The author emphasizes the importance of benchmarking applications before and after using sync.Pool to ensure performance gains.
The article suggests that using sync.Pool can lead to significant memory savings and speed improvements in scenarios with frequent allocations.
The author points out a limitation of sync.Pool in Go 1.12, where performance can be negatively impacted due to the pool being cleared during garbage collection.
The introduction of a new doubly-linked list for the shared pool in Go 1.13 is seen as a positive step towards improving concurrent access and reducing contention.
The author expresses that the new victim cache in Go 1.13 provides a safety net during garbage collection, which should mitigate the previous performance issues associated with pool clearing.

Go: Understand the Design of Sync.Pool

Illustration created for “A Journey With Go”, made from *the original Go Gopher, created by Renee French.*

ℹ️ This article is based on Go 1.12 and 1.13 and explains the evolution of sync/pool.go between those two versions.

The sync package provides a powerful pool of instances that can be re-used in order to reduce the pressure on the garbage collector. Before using the package, it is really important to benchmark your application before and after the usage of the pool since it could decrease your performance if you do not understand well how it works internally.

Limitation of the pool

Let’s take a basic example to see how it works in a pretty simple context with 1k allocations:

type Small struct {
   a int
}

var pool = sync.Pool{
   New: func() interface{} { return new(Small) },
}

//go:noinline
func inc(s *Small) { s.a++ }

func BenchmarkWithoutPool(b *testing.B) {
   var s *Small
   for i := 0; i < b.N; i++ {
      for j := 0; j < 10000; j++ {
         s = &Small{ a: 1, }
         b.StopTimer(); inc(s); b.StartTimer()
      }
   }
}

func BenchmarkWithPool(b *testing.B) {
   var s *Small
   for i := 0; i < b.N; i++ {
      for j := 0; j < 10000; j++ {
         s = pool.Get().(*Small)
         s.a = 1
         b.StopTimer(); inc(s); b.StartTimer()
         pool.Put(s)
      }
   }
}

Here are two benchmarks, one without usage of sync.Pool and another one that takes advantage of it:

name           time/op        alloc/op        allocs/op
WithoutPool-8  3.02ms ± 1%    160kB ± 0%      1.05kB ± 1%
WithPool-8     1.36ms ± 6%   1.05kB ± 0%        3.00 ± 0%

Since the loop has 10k iterations, the benchmark that does not use the pool made 10k allocations on the heap vs only 3 for the benchmark with pool. The 3 allocations are made by the pool, but only one instance of the struct has been allocated. So far, so good; using the sync.Pool is much faster and consumes less memory.

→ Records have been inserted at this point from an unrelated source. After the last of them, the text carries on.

First-principles data

Formula & System & Method & Remark & Result \\
\hline
gaseous SbCl2(SMe)⁺ & doublet, cation of: dichloro(methanethiolato)antimony & ωB97X-D3(BJ) & - & Hirshfeld charge on Sb 0.63 e; Hirshfeld charge on each Cl atom -0.06 e; Hirshfeld charge on the methanethiolato ligand 0.49 e; Hirshfeld atomic spin population of antimony 0.01; lowest integrated spin density on a single Cl atom (Hirshfeld partitioning) 0.00; maximum Hirshfeld spin population on a single Cl atom 0.03 \\
gaseous SbHCl2⁻ & doublet, anion of: dichlorohydridoantimony & ωB97X-D3(BJ) & - & Hirshfeld charge on Sb 0.07 e; Hirshfeld charge on H -0.08 e; Hirshfeld charge on each Cl atom -0.49 e; Hirshfeld atomic spin population of antimony 0.87; Hirshfeld atomic spin population of hydrogen 0.02; spin population (Hirshfeld) of each chlorine atom 0.06 \\
gaseous SbClBr2 & name: dibromochloroantimony & ωB97X-D3(BJ) & - & Hirshfeld charge on Sb 0.44 e; Hirshfeld charge on Cl -0.17 e; Hirshfeld charge on each Br atom -0.14 e \\
gaseous SbH2(SiMe3)⁻ & doublet, anion of: dihydrido(trimethylsilyl)antimony & ωB97X-D3(BJ) & the ion is at best metastable & Hirshfeld charge on Sb -0.35 e; charge from Hirshfeld population analysis on each terminal H bound to the central Sb -0.16 e; Hirshfeld charge on the trimethylsilyl ligand -0.32 e; Hirshfeld atomic spin population of antimony 0.50; Hirshfeld spin density on each terminal H of the central Sb atom 0.19; Hirshfeld spin population on the trimethylsilyl ligand 0.11 \\
gaseous SbH⁺ & doublet, cation of: antimony monohydride & ωB97X-D3(BJ) & - & Hirshfeld charge on Sb 0.98 e; Hirshfeld charge on H 0.02 e; Hirshfeld atomic spin population of antimony 0.98; Hirshfeld atomic spin population of hydrogen 0.02 \\
gaseous Sb(SH)⁻ & doublet, anion of: (sulfanyl)antimony & ωB97X-D3(BJ) & - & Hirshfeld charge on Sb -0.66 e; Hirshfeld charge q(SH) -0.34 e; Hirshfeld atomic spin population of antimony 0.91; Hirshfeld spin population on the sulfanyl ligand 0.10 \\
gaseous SbH2(NCO) & name: dihydrido(isocyanato)antimony & ωB97X-D3(BJ) & - & Hirshfeld charge on Sb 0.39 e; Hirshfeld charge on each H atom -0.05 e; Hirshfeld charge on the isocyanato ligand -0.29 e \\
gaseous SbBr2⁻ & triplet, anion of: antimony dibromide & ωB97X-D3(BJ) & a ground state's spin is unsure & Hirshfeld charge on Sb -0.01 e; Hirshfeld charge on each Br atom -0.50 e; Hirshfeld atomic spin population of antimony 1.78; spin population (Hirshfeld) of each bromine atom 0.11 \\
gaseous SbFCl2⁻ & doublet, anion of: dichlorofluoroantimony & ωB97X-D3(BJ) & - & Hirshfeld charge on Sb 0.23 e; Hirshfeld charge on F -0.30 e; Hirshfeld charge on each Cl atom -0.47 e; Hirshfeld atomic spin population of antimony 0.84; Hirshfeld atomic spin population of fluorine 0.05; spin population (Hirshfeld) of each chlorine atom 0.05 \\
gaseous SbF5 & name: antimony pentafluoride & ωB97X-D3(BJ) & - & Hirshfeld charge on Sb 0.97 e; min. signed Hirshfeld charge on one F atom -0.20 e; most positive fluorine Hirshfeld atomic charge -0.18 e \\
gaseous SbBr2(NH2)⁻ & doublet, anion of: amidodibromoantimony & ωB97X-D3(BJ) & - & Hirshfeld charge on Sb 0.15 e; Hirshfeld charge on each Br atom -0.47 e; Hirshfeld charge on the NH2 ligand -0.20 e; Hirshfeld atomic spin population of antimony 0.80; spin population (Hirshfeld) of each bromine atom 0.04; net spin population on the amido moiety in the Hirshfeld scheme 0.11 \\
gaseous SbCl5⁻ & doublet, anion of: antimony pentachloride & ωB97X-D3(BJ) & - & Hirshfeld charge on Sb 0.43 e; min. signed Hirshfeld charge on one Cl atom -0.31 e; most positive chlorine Hirshfeld atomic charge -0.20 e; Hirshfeld atomic spin population of antimony 0.30; lowest integrated spin density on a single Cl atom (Hirshfeld partitioning) 0.02; maximum Hirshfeld spin population on a single Cl atom 0.17 \\
gaseous SbCl2Br⁺ & doublet, cation of: bromodichloroantimony & ωB97X-D3(BJ) & - & Hirshfeld charge on Sb 0.72 e; Hirshfeld charge on each Cl atom 0.06 e; Hirshfeld charge on Br 0.16 e; Hirshfeld atomic spin population of antimony 0.43; spin population (Hirshfeld) of each chlorine atom 0.16; Hirshfeld atomic spin population of bromine 0.24 \\
gaseous SbOCl2⁻ & singlet, anion of: dichlorooxoantimony & ωB97X-D3(BJ) & - & Hirshfeld charge on Sb 0.30 e; Hirshfeld charge on O -0.57 e; Hirshfeld charge on each Cl atom -0.37 e \\
gaseous SbCl3(NH3)⁻ & doublet, in loosely held pieces, anion of: amminetrichloroantimony & ωB97X-D3(BJ) & - & Hirshfeld charge on Sb 0.22 e; min. signed Hirshfeld charge on one Cl atom -0.45 e; most positive chlorine Hirshfeld atomic charge -0.25 e; Hirshfeld atomic spin population of antimony 0.81; lowest integrated spin density on a single Cl atom (Hirshfeld partitioning) 0.05; maximum Hirshfeld spin population on a single Cl atom 0.06 \\
gaseous Sb(OMe)⁺ & doublet, cation of: methoxoantimony & ωB97X-D3(BJ) & - & Hirshfeld charge on Sb 0.94 e; sum of Hirshfeld atomic charges over the OCH3 ligand 0.06 e; Hirshfeld atomic spin population of antimony 0.92; integrated spin density on the MeO moiety (Hirshfeld partitioning) 0.08 \\
gaseous SbBr3⁺ & doublet, cation of: antimony tribromide & ωB97X-D3(BJ) & - & Hirshfeld charge on Sb 0.63 e; Hirshfeld charge on each Br atom 0.12 e; Hirshfeld atomic spin population of antimony 0.41; spin population (Hirshfeld) of each bromine atom 0.20 \\
gaseous SbPhCl2⁺ & doublet, cation of: dichloro(phenyl)antimony & ωB97X-D3(BJ) & - & Hirshfeld charge on Sb 0.69 e; Hirshfeld charge on the phenyl ligand 0.32 e; Hirshfeld charge on each Cl atom 0.00 e; Hirshfeld atomic spin population of antimony 0.46; Hirshfeld spin population on the phenyl ligand 0.30; spin population (Hirshfeld) of each chlorine atom 0.12 \\
gaseous SbF⁺ & doublet, cation of: antimony monofluoride & ωB97X-D3(BJ) & - & Hirshfeld charge on Sb 1.13 e; Hirshfeld charge on F -0.13 e; Hirshfeld atomic spin population of antimony 0.94; Hirshfeld atomic spin population of fluorine 0.06 \\
gaseous SbH3⁺ & doublet, cation of: antimony trihydride & ωB97X-D3(BJ) & - & Hirshfeld charge on Sb 0.79 e; Hirshfeld charge on each H atom 0.07 e; Hirshfeld atomic spin population of antimony 0.84; spin population (Hirshfeld) of each hydrogen atom 0.05 \\
gaseous Sb(CF3)Cl2⁻ & doublet, anion of: dichloro(trifluoromethyl)antimony & ωB97X-D3(BJ) & - & Hirshfeld charge on Sb 0.15 e; net charge on the trifluoromethyl ligand from Hirshfeld population analysis -0.29 e; Hirshfeld charge on each Cl atom -0.43 e; Hirshfeld atomic spin population of antimony 0.81; net spin population on the trifluoromethyl moiety from Hirshfeld partitioning 0.04; spin population (Hirshfeld) of each chlorine atom 0.07 \\
gaseous SbCl2(NMe2)⁺ & doublet, cation of: dichloro(dimethylamido)antimony & ωB97X-D3(BJ) & - & Hirshfeld charge on Sb 0.66 e; Hirshfeld charge on each Cl atom -0.07 e; Hirshfeld charge on the NMe2 ligand 0.48 e; Hirshfeld atomic spin population of antimony 0.01; spin population (Hirshfeld) of each chlorine atom 0.02; integrated spin density on the dimethylamido moiety (Hirshfeld partitioning) 0.96 \\
gaseous Sb(iPr)Cl2 & name: dichloro(isopropyl)antimony & ωB97X-D3(BJ) & - & Hirshfeld charge on Sb 0.41 e; net Hirshfeld charge on the isopropyl fragment -0.04 e; Hirshfeld charge on each Cl atom -0.19 e \\
gaseous Sb(NMe2)2 & name: bis(dimethylamido)antimony & ωB97X-D3(BJ) & - & Hirshfeld charge on Sb 0.26 e; Hirshfeld charge on each NMe2 ligand -0.13 e; Hirshfeld atomic spin population of antimony 0.76; integrated Hirshfeld spin density on each dimethylamido ligand 0.12 \\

First-principles data

Task: estimate the PBE result for Ga2Zn [I4/mcm, #140].
Answer: density 6.311 g/cm³, mean distance to the nearest neighbour 2.680 Å, lattice constant a 6.447 Å, lattice constant c 5.186 Å and mean distance from the Ga site to its 15 nearest neighbours 3.134 Å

But, in a real world, while you are using the pool, your application will do a lot of new allocations of the heap. In this case, when the memory will increase, it will trigger the garbage collector. We can also force the garbage collector in our benchmarks with the command runtime.GC()to simulate this behavior:

name           time/op        alloc/op        allocs/op
WithoutPool-8  993ms ± 1%    249kB ± 2%      10.9k ± 0%
WithPool-8     1.03s ± 4%    10.6MB ± 0%     31.0k ± 0%

We can see now that the performance is lower with the pool and the number of allocations and memory used are way higher. Let’s look deeper in the package to understand why.

Internal workflow

Digging into sync/pool.go will show us the initialization of the package that could answer our previous concern:

func init() {
   runtime_registerPoolCleanup(poolCleanup)
}

It registers to the runtime as a method to clean the pools. And this same method will be triggered by the garbage collector in its dedicated file runtime/mgc.go:

func gcStart(trigger gcTrigger) {
   [...]
   // clearpools before we start the GC
   clearpools()

That explains why the performance was lower when the garbage collector was called. The pools are cleared every time the garbage collector runs. The documentation warns us about that as well:

Any item stored in the Pool may be removed automatically at any time without notification

Now, let’s create the workflow in order to understand how items are managed:

For each sync.Pool we create, go generates an internal pool poolLocal attached to each processor. This internal pool is composed by two attributes: private and shared. The first one is only accessible by its owner (push and pop — and therefore does not need any lock) while the shared attribute can be read by any other processor and needs to be concurrency-safe. Indeed, the pool is not a simple local cache, it has the possibility to be used by any thread / goroutines in our application.

The version 1.13 of Go will improve the access of the shared items and will also bring a new cache that should solve the issue related to the garbage collector and clearing of the pools.

New lock-free pool and victim cache

Go version 1.13 brings a new doubly-linked list as a shared pool that removes the lock and improves the shared access. This is the foundation in order to improve the cache. Here is the new workflow of the shared access:

With this new chained pool, each processor with push and pop at the head of its queue while the shared access will pop from the tail. The head of the queue can grow by allocating a new struct twice as big that will be linked to the previous one thanks to the next/prev attributes. The default size for the initial struct is 8 items. That means that the second struct will contains 16 items, the third 32, and so on. Also, the lock is now not needed and the code can rely on the atomic operations.

Regarding the new cache, the new strategy is quite simple. There are now 2 set of pools: the actives ones and the archived ones. When the garbage collector runs, it will keep a reference of each pool to an new attribute inside that pool, and will then copy the set of pools to archived ones before cleaning the current pools:

// Drop victim caches from all pools.
for _, p := range oldPools {
   p.victim = nil
   p.victimSize = 0
}

// Move primary cache to victim cache.
for _, p := range allPools {
   p.victim = p.local
   p.victimSize = p.localSize
   p.local = nil
   p.localSize = 0
}

// The pools with non-empty primary caches now have non-empty
// victim caches and no pools have primary caches.
oldPools, allPools = allPools, nil

With this strategy, the app will now have one more cycle of garbage collector to create/collect new items with a backup thanks the victim cache. In the workflow, the victim cache will be requested at the end of the process, after the shared pools.